I tossed and turned, but I could not take control of my thoughts because I couldn’t get out of my own head. I kept thinking about all the things that I could do better. I thought back to the Bible stories I had read about Moses, King Saul and King David. I thought, Lord if they messed up the way they did, I surely don’t stand a chance. My thoughts then proceeded to all the things I had done wrong and how I could have handled things different. I thought about how I just needed to try harder, try to do better, try to look better, try to be better, and the list went on and on. If only I could just be happy!


Exhausted by the weight of my thoughts, I began to drift off to sleep. At the same time, I felt guilty that I was complaining so much, and thought, “Boy I must sound like the children of Israel to God with all this murmuring.” I didn’t want to complain, but I wanted to be happy with me. In my head, I know that my works don’t move God, nor do they lead to salvation. I still couldn’t help but to think that somehow, God would be happier with me if I could just muster up the strength to be so much better than I am. Would He love me more if I were more disciplined, if I were more productive, a better wife, a better mother, or just a better person in general?


As I tittered between the real world and dreamland, God answered my cry for help with an illustration. He put in my head the picture of someone sitting down, placing their hands underneath their thighs, and then trying to lift themselves up out of their seat. I don’t care how strong you are, you absolutely cannot lift yourself up out of your seat. I immediately understood that God was telling me I couldn’t lift myself up, that was His job! Psalm 3:3 tells me that God is the lifter of my head. The common denominator in my thoughts was the word I. The more I focused on my limitations; it got downright depressing. It turns out that I am not perfect, but God is. That is why He is in charge, and I am not. Can I get an Amen!


We all have things that we can improve about ourselves, and there is nothing wrong with working towards improvement. The issue comes when we believe that we have the ability to do something about it independent of God. I was so focused on what make me a better person, which is a way a trying to “fix” myself. Just like we cannot lift ourselves up, we cannot fix ourselves. The job is too big and our resume is grossly inadequate. God will lift you up, when you throw your hands up in surrender to Him.

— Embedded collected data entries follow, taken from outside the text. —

When LaYO<sub>2</sub>H<sub>2</sub> (P4/nmm) is calculated with vdW-DF-cx, the mean electron mass is 0.79 electron masses. When Ba<sub>2</sub>ZrTiO<sub>6</sub> (P4/mmm) is calculated with PBEsol, the volume is 13.6 Å³ per atom. We ran PBE on an Au dopant on a Cd site in tetragonal ordered Cd0.5Mg0.5Cl2 (I-4, no. 82) (sublattice concentration 1/5) and found that its theoretical widest gap near the Fermi level is 1.857 eV and its theoretical gap between filled and empty levels is 0.394 eV. When Li<sub>5</sub>Al<sub>4</sub> (P-3m1) is calculated with PBEsol, the density of states within about 0.2 eV of the Fermi level is 0.145 states/eV per atom, the shear modulus (Hill average) is 40.20 GPa, the Young's modulus (Hill average) is 92.32 GPa, the elastic constant C11 is 121.5 GPa, the elastic constant C12 is 17.38 GPa and the elastic constant C13 is 3.19 GPa. We ran PBEsol on Sr<sub>2</sub>ZrTiO<sub>6</sub> (P4mm) and found that its volume is 13.1 Å³ per atom. When the (11-20) surface of PbSnSTe (R3m) (4.3 Å film) is calculated with PBEsol, the electron affinity is 3.51 eV. When a sheet of Hf<sub>3</sub>ZrS<sub>4</sub>Se<sub>4</sub> (Pm) (2L) is calculated with LDA, the electron affinity is 5.51 eV. When P substituting for S (next to 3 Be and 1 Zn) in BeZnS2 (P3m1) (under -3% of biaxial strain in the (0001) plane, 1 in 18) is calculated with PBE, the substitution energy is 2.50 eV. We ran LDA on CdZnS<sub>2</sub> (11-20) (P3m1) (t<sub>film</sub> = 3.9 Å) and found that its ionization potential is 6.35 eV. We ran PBEsol on a Sb-for-Ge substitution (site 1 of 2) in Ge<sub>5</sub>SiN<sub>8</sub> (I-4) (substituted fraction x = 1/10) (remark: doubtful) and found that its net spin moment of the cell is 0.411 μB and its largest spin moment on one atom is 0.078 μB. When a (111) film of Cu (about 10 Å thick, with Ni for the outermost Cu) is calculated with PBE, the density of states within about 0.2 eV of the Fermi level is 0.974 states/eV per atom. When a Rb-for-Ba substitution in BaPtSi<sub>3</sub> (I4mm) (substituted fraction x = 1/5) is calculated with LDA, the density of states within about 0.4 eV of the Fermi level is 0.334 states/eV per atom. When a neutral C vacancy (next to 6 Ta) in HfTa4C5 (C2/m) (30-atom cell) is calculated with PBEsol, the density of states within about 0.4 eV of the Fermi level is 0.296 states/eV per atom. We ran PBE on TiGeSi (100) (Fdd2) (t<sub>film</sub> = 6.2 Å) and found that its work function is 4.01 eV. When Al<sub>4</sub>PAs<sub>2</sub>Sb (P-42m) is calculated with r2SCAN, the hole mass (harmonic mean over directions) is 0.260 m_e, the shear modulus (Hill average) is 42.50 GPa, the Young's modulus (Hill average) is 106.7 GPa, the elastic constant C11 is 111.7 GPa, the elastic constant C12 is 52.90 GPa and the elastic constant C13 is 53.06 GPa. When Ga<sub>3</sub>ScAl<sub>2</sub>N<sub>6</sub> (10-10) (P31m) (t<sub>film</sub> = 4.8 Å) is calculated with PBEsol, the electron affinity is 4.04 eV. We ran PBE+D3 on a sheet of SnCuO2 (P4mm) (1 layer) (remark: doubtful) and found that its density of states within about 0.2 eV of the Fermi level is 0.240 states/eV per atom. When Ge4TeS3 (Pm-3m) is calculated with PBEsol (remark: doubtful: the cell and its end members may not have kept one structure), the energy of mixing from GeS and GeTe in the Fm-3m structure is 92.13 meV/atom. We ran HSE06@PBE on a sheet of BiSb<sub>3</sub>Te<sub>6</sub> and found that its theoretical band gap is 1.12 eV. When an Ag-for-Sn substitution in SnSb<sub>2</sub>S<sub>2</sub>Te<sub>2</sub> (R-3m) (dopant: Ag, 25%) is calculated with PBEsol, the density of states within about 0.4 eV of the Fermi level is 0.302 states/eV per atom. When a sheet of monoclinic InSe (C2/m) (1 layer) is calculated with PET-OMAD-S+D3(BJ) (machine-learned potential), the energy of formation is -0.21 eV per atom. We ran PBE on a neutral vacancy on the N sublattice in HfNbCN (P4/mmm) (32 atoms per supercell, pure elements as reference) and found that its defect formation energy is 2.91 eV. We ran PBEsol on RbTlGa<sub>2</sub>Se<sub>2</sub>Te<sub>2</sub> (F222) and found that its energy of mixing from TlGaSeTe and RbGaSeTe in the Fmmm structure is 2.802 meV/atom. We ran WC on a Si-for-In substitution (site 3 of 6) in In<sub>3</sub>As<sub>2</sub>Sb (Pm) (substituted fraction x = 1/12) (remark: doubtful: it includes the strain energy of another functional's geometry) and found that its substitution energy is 1.03 eV. When the (0001) surface of corundum-type In2O3 (R-3c) (9.7 Å film) is calculated with PBE, the ionization potential is 6.53 eV. Experiment gives In2O3 (Ia-3) an ionisation energy of 8.15 eV. We ran SevenNet-l3i5 (machine-learned potential) on a neutral vacancy on the Ti sublattice in TiTaNbC<sub>3</sub> (P3m1) (24 atoms per supercell, pure elements as reference) and found that its defect formation energy is 6.35 eV. When CdHgPCl (R3m) is calculated with PET-MAD-S 1.6+D3(BJ) (machine-learned potential), the shear modulus (Hill average) is 9.99 GPa, the Young's modulus (Hill average) is 27.37 GPa, the elastic constant C11 is 83.89 GPa, the elastic constant C12 is 49.69 GPa, the elastic constant C13 is 13.21 GPa and the elastic constant C33 is 39.01 GPa. We ran PBEsol on a neutral Sb vacancy in rhombohedral Sb (R-3m) (32-atom cell) and found that its mean outward shift of the defect site's first shell of neighbours is -0.051 Å and its largest shift of a host atom is 0.190 Å. When A15 Nb<sub>3</sub>Au is calculated with rev-vdW-DF2, the theoretical band gap is 0.00 eV. Experimentally, Nb3Au (Pm-3n) has a band gap of 0 eV (a metal, no gap). When neutral antisite Nb on the Ta sublattice in TaNb<sub>2</sub>N<sub>3</sub> (P-62m) (36-site supercell) is calculated with PBEsol, the density of states within about 0.4 eV of the Fermi level is 0.105 states/eV per atom. We ran PBEsol on Fe<sub>4</sub>CoPt<sub>5</sub> (P4/mmm) and found that its net moment is 1.51 μB per atom. When an In-for-Zn substitution in CdZnSe<sub>2</sub> (R3m) (substituted fraction x = 1/7) is calculated with PBE, the lattice constant a is 4.257 Å, the lattice constant c is 20.84 Å, the mean distance from the doped site to its 4 nearest neighbours is 2.745 Å and the change in volume per atom is 3.027 %.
Calculated properties

## brannerite-type zinc metavanadate, Zn 2p3/2 XPS peak
HSE results
binding energy from the valence band top: 1016.17 eV

## CaCl8Co2Tl (P-1), Ca 2p3/2 XPS peak
HSE results
binding energy from the valence band top: 344.21 eV

## MgO2Zn (Pna21), O 1s XPS peak
HSE results
binding energy from the valence band top: 526.73 eV

## Al2Ru (Fddd), Ru 3d XPS peak, reference: ruthenium, in space group 194
r²SCAN results
binding energy from the valence band top: 280.00 eV
binding energy shift: 0.00 eV
initial state part of the shift: -0.46 eV
screening part of the shift: 0.46 eV

## BaSeS2 (P-421m), Ba 3d core level, reference: barium, in space group 229
r²SCAN results
binding energy from the valence band top: 779.47 eV
binding energy shift: -1.03 eV
initial state part of the shift: -2.35 eV
screening part of the shift: 1.32 eV

## R-niobium pentoxide, Nb 3d XPS peak, reference: niobium, in space group 229
r²SCAN results
binding energy from the valence band top: 204.97 eV
binding energy shift: 2.67 eV
initial state part of the shift: 0.77 eV
screening part of the shift: 1.89 eV

## BaLa2O4 (Pnma), O 1s core level
HSE results
binding energy from the valence band top: 525.77 eV

## Ag2GeS3 (Cmc21), S 2p XPS peak, reference: 2H-TaS2, in space group 194
r²SCAN results
binding energy from the valence band top: 161.65 eV
binding energy shift: 0.84 eV
initial state part of the shift: 0.41 eV
screening part of the shift: 0.43 eV

## Ca3MgO4 (Pmmm), Mg 2p3/2 XPS peak
HSE results
binding energy from the valence band top: 47.80 eV

## indium vanadate (InVO4) (C2/m), O 1s XPS peak
HSE results
binding energy from the valence band top: 526.80 eV

## Ba4In6O13 (Iba2), Ba 3d XPS peak, reference: barium, in space group 229
r²SCAN results
binding energy from the valence band top: 778.65 eV
binding energy shift: -1.85 eV
initial state part of the shift: -3.67 eV
screening part of the shift: 1.81 eV

## CeCsS3Zn (Cmcm), Cs 3d5/2 XPS peak
HSE results
binding energy from the valence band top: 719.55 eV

## O9SrV4 (P4/n), Sr 3d XPS peak, reference: strontium, in space group 225
r²SCAN results
binding energy from the valence band top: 132.84 eV
binding energy shift: -1.36 eV
initial state part of the shift: -3.21 eV
screening part of the shift: 1.85 eV

## GeLi2S4Sr (I-42m), Li 1s XPS peak, reference: lithium, in space group 229
r²SCAN results
binding energy from the valence band top: 54.30 eV
binding energy shift: -0.40 eV
initial state part of the shift: -2.27 eV
screening part of the shift: 1.87 eV

## scheelite-type zirconium germanate, Ge 3d5/2 XPS peak
HSE results
binding energy from the valence band top: 28.30 eV

## Al3GaO6 (P-1), Ga 2p XPS peak, reference: gallium, in space group 64
r²SCAN results
binding energy from the valence band top: 1115.75 eV
binding energy shift: -0.65 eV
initial state part of the shift: -3.05 eV
screening part of the shift: 2.40 eV

## GaInN2 (Pmc21), N 1s XPS peak, reference: TiN, in space group 225
r²SCAN results
binding energy from the valence band top: 395.48 eV
binding energy shift: -1.69 eV
initial state part of the shift: -2.17 eV
screening part of the shift: 0.48 eV

## BeTe4Zn3 (P-43m), Zn 2p XPS peak, reference: zinc, in space group 194
r²SCAN results
binding energy from the valence band top: 1021.61 eV
binding energy shift: -0.19 eV
initial state part of the shift: -1.07 eV
screening part of the shift: 0.88 eV

## AlO4W (C2/m), W 4f7/2 XPS peak
HSE results
binding energy from the valence band top: 32.97 eV

## kesterite CZTSe (I-4), Se 3d XPS peak, reference: 2H-NbSe2, in space group 194
r²SCAN results
binding energy from the valence band top: 54.18 eV
binding energy shift: 1.08 eV
initial state part of the shift: 0.83 eV
screening part of the shift: 0.25 eV

## BaO5Sr4 (C2/m), Ba 3d XPS peak, reference: barium, in space group 229
r²SCAN results
binding energy from the valence band top: 777.65 eV
binding energy shift: -2.85 eV
initial state part of the shift: -4.60 eV
screening part of the shift: 1.74 eV

## O4SbTa (Pnna), Ta 4f XPS peak, reference: tantalum, in space group 229
r²SCAN results
binding energy from the valence band top: 23.82 eV
binding energy shift: 2.22 eV
initial state part of the shift: 0.55 eV
screening part of the shift: 1.67 eV

## zinc-blende cadmium selenide (F-43m), Se 3d XPS peak, reference: 2H-NbSe2, in space group 194
r²SCAN results
binding energy from the valence band top: 53.09 eV
binding energy shift: -0.01 eV
initial state part of the shift: -0.65 eV
screening part of the shift: 0.63 eV

## As3Ga4Sb (P-43m), Sb 3d XPS peak, reference: antimony, in space group 166
r²SCAN results
binding energy from the valence band top: 527.48 eV
binding energy shift: -0.72 eV
initial state part of the shift: -1.17 eV
screening part of the shift: 0.45 eV

## CdCu2GeS2Se2 (C2), Cd 3d5/2 XPS peak
HSE results
binding energy from the valence band top: 402.45 eV

## S3Sb4Se3 (P21/m), Se 3d5/2 XPS peak
HSE results
binding energy from the valence band top: 52.48 eV

## La2O4Zn (C2/m), O 1s XPS peak
HSE results
binding energy from the valence band top: 526.17 eV

## Y2WO6 (P2/c), O 1s core level
HSE results
binding energy from the valence band top: 526.32 eV

## tetradymite-type Sb2SeTe2, Sb 3d XPS peak, reference: antimony, in space group 166
r²SCAN results
binding energy from the valence band top: 528.83 eV
binding energy shift: 0.63 eV
initial state part of the shift: 0.31 eV
screening part of the shift: 0.32 eV

## palmierite-type strontium orthovanadate, V 2p3/2 XPS peak
HSE results
binding energy from the valence band top: 513.72 eV

## InAl7N8 (Cm), N 1s core level
HSE results
binding energy from the valence band top: 393.93 eV

## K2BaMnV2O8 (P-3m1), V 2p3/2 core level
HSE results
binding energy from the valence band top: 514.50 eV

Computed values

- manganese palladium sulfide (Mn<sub>2</sub>Pd<sub>3</sub>S<sub>6</sub>) (space group R-3m, rhombohedral): r²SCAN E<sub>form</sub> -0.62 eV atom⁻¹
- zinc manganese oxide (Zn<sub>3</sub>Mn<sub>5</sub>O<sub>8</sub>) (space group R-3m, rhombohedral): r2SCAN+U, by a search for non-collinear orders M<sub>tot</sub> (noncollinear) 0.00 μB per formula unit
- ScTeI<sub>7</sub> (space group C2/m, monoclinic): r2SCAN+rVV10 magnetic moment 0.00 μB/atom
- calcium palladium arsenide (Ca<sub>2</sub>PdAs) (space group Cmcm, orthorhombic): r²SCAN E<sub>form</sub> -0.88 eV atom⁻¹
- Ba2Sr3O5 (space group Cmcm): r²SCAN E<sub>form</sub> -2.86 eV atom⁻¹
- intermetallic Pd<sub>2</sub>PtCuHg<sub>2</sub> (space group P3m1, trigonal): r²SCAN calculated band gap E<sub>g</sub> 0.00 eV
- Fe3Co4 (space group C2/m), (010) surface: r²SCAN surface energy γ 2.62 J m⁻²
- CsBC<sub>2</sub>O<sub>6</sub> (space group I-42d, tetragonal): G0W0 with the Bethe-Salpeter equation (from r2SCAN) calculated G0W0+BSE optical gap 5.94 eV, G0W0-BSE energy of the first direct exciton 5.94 eV, calculated electron–hole binding energy counted in the optical gap E<sub>opt</sub> 3.04 eV
- cobalt tin fluoride (CoSnF<sub>4</sub>) (space group P2<sub>1</sub>/c, monoclinic): r2SCAN+U+rVV10 (remark: the magnetic order is undecided) largest site-resolved magnetic moment 2.62 μ_B, μ_0M_s 0.00 T, energy of the lowest non-ferromagnetic order relative to the ferromagnetic state 0.0 meV per magnetic atom
- silver titanium niobium sulfide (Ag<sub>2</sub>TiNbS<sub>4</sub>) (space group P6<sub>3</sub>/mmc, hexagonal): r2SCAN+rVV10 E<sub>form</sub> -0.98 eV atom⁻¹
- NiSb<sub>2</sub>O<sub>4</sub> (space group P2<sub>1</sub>/c, monoclinic): r2SCAN+U+rVV10 mass per unit volume 5.58 g/cm3
- MgCd2ZnTe4 (space group I-4): r²SCAN bulk modulus 42 GPa
- nickel aluminum zirconium nitride (Ni<sub>2</sub>AlZr<sub>2</sub>N<sub>5</sub>) (space group P-1, triclinic): r²SCAN E<sub>form</sub> -1.01 eV atom⁻¹
- cobalt aluminum boride (CoAlB) (space group C2/m, monoclinic): r²SCAN mass per unit volume 5.47 g/cm3, formation energy with respect to competing phases 42 meV/atom, cohesion energy 5.15 eV atom⁻¹, DOS(E<sub>F</sub>) 0.19 per eV per atom
- Ba6Hf4ReTcO18 (space group P2/m): r²SCAN magnetic moment 0.00 μB/atom
- GeSe<sub>3</sub>S (space group P-1, triclinic): r2SCAN+rVV10 calculated smallest direct gap 1.40 eV
- yttrium manganese oxide (Y<sub>3</sub>MnO<sub>6</sub>) (space group C2/m, monoclinic): r2SCAN+U mass per unit volume 5.17 g/cm3, formation energy with respect to competing phases 93 meV/atom
- magnesium indium oxide (MgInO<sub>2</sub>) (space group Pmmn, orthorhombic): r²SCAN E<sub>form</sub> -2.21 eV atom⁻¹
- AgTiNbO5 (space group Pnma): r²SCAN E<sub>form</sub> -2.54 eV atom⁻¹
- GeMoSe<sub>5</sub> (space group P-1, triclinic): r2SCAN+rVV10 E<sub>form</sub> -0.43 eV atom⁻¹
- TiIn<sub>4</sub>Fe<sub>6</sub>MnO<sub>18</sub>(100) surface (space group P2<sub>1</sub>2<sub>1</sub>2, orthorhombic): r2SCAN+U valence band maximum below the vacuum level 5.21 eV
- zinc titanium nitride (Zn<sub>3</sub>TiN<sub>2</sub>) (space group Cm, monoclinic), no spin: r²SCAN volume 13.2 Å³ per atom
- Fe3Rh4Sn (space group Im-3m): r²SCAN magnetic moment 0.00 μB/atom
- intermetallic Ti<sub>4</sub>Mo<sub>2</sub>Fe<sub>7</sub> (space group R-3m, rhombohedral): r²SCAN volume 13.6 Å³ per atom
- intermetallic K<sub>3</sub>Rh<sub>2</sub> (space group P4/nmm, tetragonal): r²SCAN magnetic moment 0.00 μB/atom
- CoBiGeO<sub>5</sub> (space group Pm, monoclinic): r2SCAN+U+rVV10 magnetic moment 0.00 μB/atom
- cesium osmium oxide (Cs<sub>3</sub>OsO<sub>6</sub>) (space group P6<sub>3</sub>/mmc, hexagonal): r²SCAN magnetic moment 0.00 μB/atom
- titanium technetium oxide (Ti<sub>2</sub>TcO<sub>6</sub>) (space group Pnnm, orthorhombic): r²SCAN bulk modulus 238 GPa
- copper nickel sulfide (Cu<sub>2</sub>Ni<sub>3</sub>S<sub>4</sub>) (space group R3m, rhombohedral): r2SCAN+rVV10 volume 14.3 Å³ per atom
- tetragonal perovskite TcSrO<sub>3</sub>: r²SCAN magnetic moment 0.00 μB/atom
- rhenium nitride (Re<sub>3</sub>N<sub>4</sub>) (space group I-43d, cubic): r²SCAN magnetic moment 0.00 μB/atom
- V<sub>6</sub>Ta<sub>2</sub>La<sub>3</sub>SrNa<sub>4</sub>O<sub>24</sub> (space group R32, rhombohedral), bands: r2scan, kelvin: 600: r2SCAN+DMFT on the frontier bands at 600 K single-axis instantaneous local moment (frontier-band DMFT) 1.08 μ_B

If you find yourself unhappy, feeling hopeless or even depressed because of thoughts of how you fall short, then perhaps it is time to put God back in His rightful place. You are a continuous work in progress, but you are right where you need to be. You were created in the image of the Most High, and He loves you more than you can imagine. There is nothing you can say or do that will take His love away from you. It seems silly to say it out loud, but you can’t make God more or less happy with you based on things you do. Our happiness is circumstantial, but God gave us something greater. We have joy, and it is a joy that surpasses understanding. It is not we shouldn’t want to be happy, but joy is so much greater because not even our circumstances can take it away. Shun the lies of the enemy that you would be happy if the circumstance were right; instead take hold to the joy you already have.